Islamic Center in Dushanbe, the Tajik capital (file photo) (RFE/RL) Dushanbe, 16 January 2006 (RFE/RL)-- Tajikistan is raising concern over what it says are the increasing number of clandestine border crossings by Islamic militants arriving from Uzbekistan, RFE/RL's Tajik Service reports.

Deputy Prosecutor General Abdulsami Dadabaev said that 74 members of the banned Islamic group Hizb ut-Tahrir, including 16 women, were arrested in 2005. He said 38 were sentenced to lengthy jail terms for "extremist activities."


Security Ministry official Abdulqadir Mohamadiyev said two of those arrested were members of the movement's leadership.
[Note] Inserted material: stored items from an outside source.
H 8.031 10.388 13.491
O 6.166 0.656 13.834
O 8.695 0.888 13.777
Si 8.274 6.323 13.781
Si 11.273 6.484 13.835
Si 7.334 1.776 13.871
O 9.749 6.987 13.868
O 2.275 9.449 13.853
O 7.154 10.209 13.855
O 4.578 10.572 13.914
H 7.167 8.297 14.298
O 0.15 7.733 14.384
O 8.279 4.923 14.544
O 7.224 7.355 14.544
H 1.733 0.225 14.651
O 11.576 5.188 14.7
C 4.626 5.01 14.806
H 2.61 5.821 14.822
O 11.061 0.84 14.874
H 4.294 3.968 14.931
H 7.412 4.612 14.883
H 10.943 9.747 15.006
H 3.869 6.989 15.215
H 0.847 2.521 15.271
O 7.2 2.525 15.277
C 3.557 5.945 15.348
H 2.113 3.74 15.366
O 5.818 5.169 15.56
H 1.771 10.911 15.749
C 1.362 11.913 15.669
H 4.45 1.301 15.891
C 1.254 3.321 15.891
C 10.81 10.243 15.966
Si 11.589 11.93 16.043
H 3.253 9.524 16.088
Si -0.062 4.596 16.195
H 9.736 10.308 16.16
H 2.108 0.52 16.343
H 10.123 2.999 16.301
H 3.393 5.76 16.412
H 6.752 11.452 16.369
H 8.494 0.208 16.599
Si 6.697 1.894 16.749
H 11.241 9.588 16.728
C 4.839 1.82 16.77
H 4.413 2.825 16.798
H 1.622 2.88 16.821
H 1.376 6.54 16.786
Hf 6.386 6.666 16.763
O 5.534 8.422 16.776
H 4.282 10.792 16.755
C 7.452 0.193 16.931
C 10.446 3.854 16.901
H 9.639 4.59 16.891
C 3.679 9.917 17.009
C 0.571 5.986 17.267
O 8.255 6.701 17.291
H 10.065 7.606 17.328
H 11.827 6.697 17.504
H 8.22 9.316 17.589
C 11.452 0.611 17.727
H 4.489 1.284 17.657
C 4.521 8.858 17.678
H 2.868 10.232 17.67
H 10.387 0.721 17.94
H 11.927 1.583 17.854
H 10.594 3.514 17.929
H 3.87 8.001 17.912
C 9.218 7.438 18.009
H 7.268 11.935 17.983
C 7.322 2.955 18.136
H 7.005 3.995 18.056
H 8.409 2.931 18.207
H 0.95 5.591 18.215
O 5.53 6.068 18.376
C 8.674 8.794 18.433
H 11.688 11.976 18.478
H 3.336 4.627 18.559
H 9.47 9.422 18.84
H 5.808 10.193 18.77
H 10.077 5.669 18.916
C 5.132 9.361 18.974
H 6.918 2.562 19.075
H 4.665 3.661 19.216
C 9.683 6.639 19.217
H 7.911 8.666 19.204
C 4.02 4.521 19.404
H 5.694 8.569 19.471
C 4.858 5.78 19.57
H 4.349 9.705 19.655
H 4.182 6.621 19.792
H 10.46 7.177 19.764
H 8.837 6.472 19.888
H 3.432 4.326 20.304
H 6.558 4.838 20.499
C 5.86 5.652 20.707
H 6.433 6.575 20.816
H 5.353 5.447 21.652

A slab (C21H64HfO64Si32), relaxed in r2SCAN+rVV10 with the first 34 atoms held:
182
Lattice="12.0481 0 0 -0.1842 12.0409 0 0 0 38" pbc="T T F"
H 6.495 8.504 5
H 1.397 2.37 5.221
H 5.891 4.253 5.189
H 11.44 11.547 5.236
O 0.269 11.591 5.618
O 0.771 2.226 5.933
O 8.161 3.645 6.092
H 10.633 4.226 6.212
Si 6.606 3.958 6.436
Si 6.571 8.685 6.449
Si 0.771 0.764 6.654
O 7.192 10.182 6.744
H 2.94 4.14 6.884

"One of them is the deputy leader of this party's cell [in Tajikistan], and the prosecutor's office of the Soghd region [in northern Tajikistan] is investigating this case now," he said. "The other person, whose investigation is coming to an end, is a cell leader in the Soghd region. Both of them have been in detention and their cases are in the final stages."


Mohamadiyev said most of those arrested were Tajiks of Uzbek origin and had been trained in Uzbekistan. They had, he said, moved into the Soghd region, where they had sought to spread Hizb ut-Tahrir's ideas and to recruit new members.


Hizb ut-Tahrir, which calls for the establishment of a pan-Islamic state, is banned in most of Central Asia. The group says it rejects the use of violence.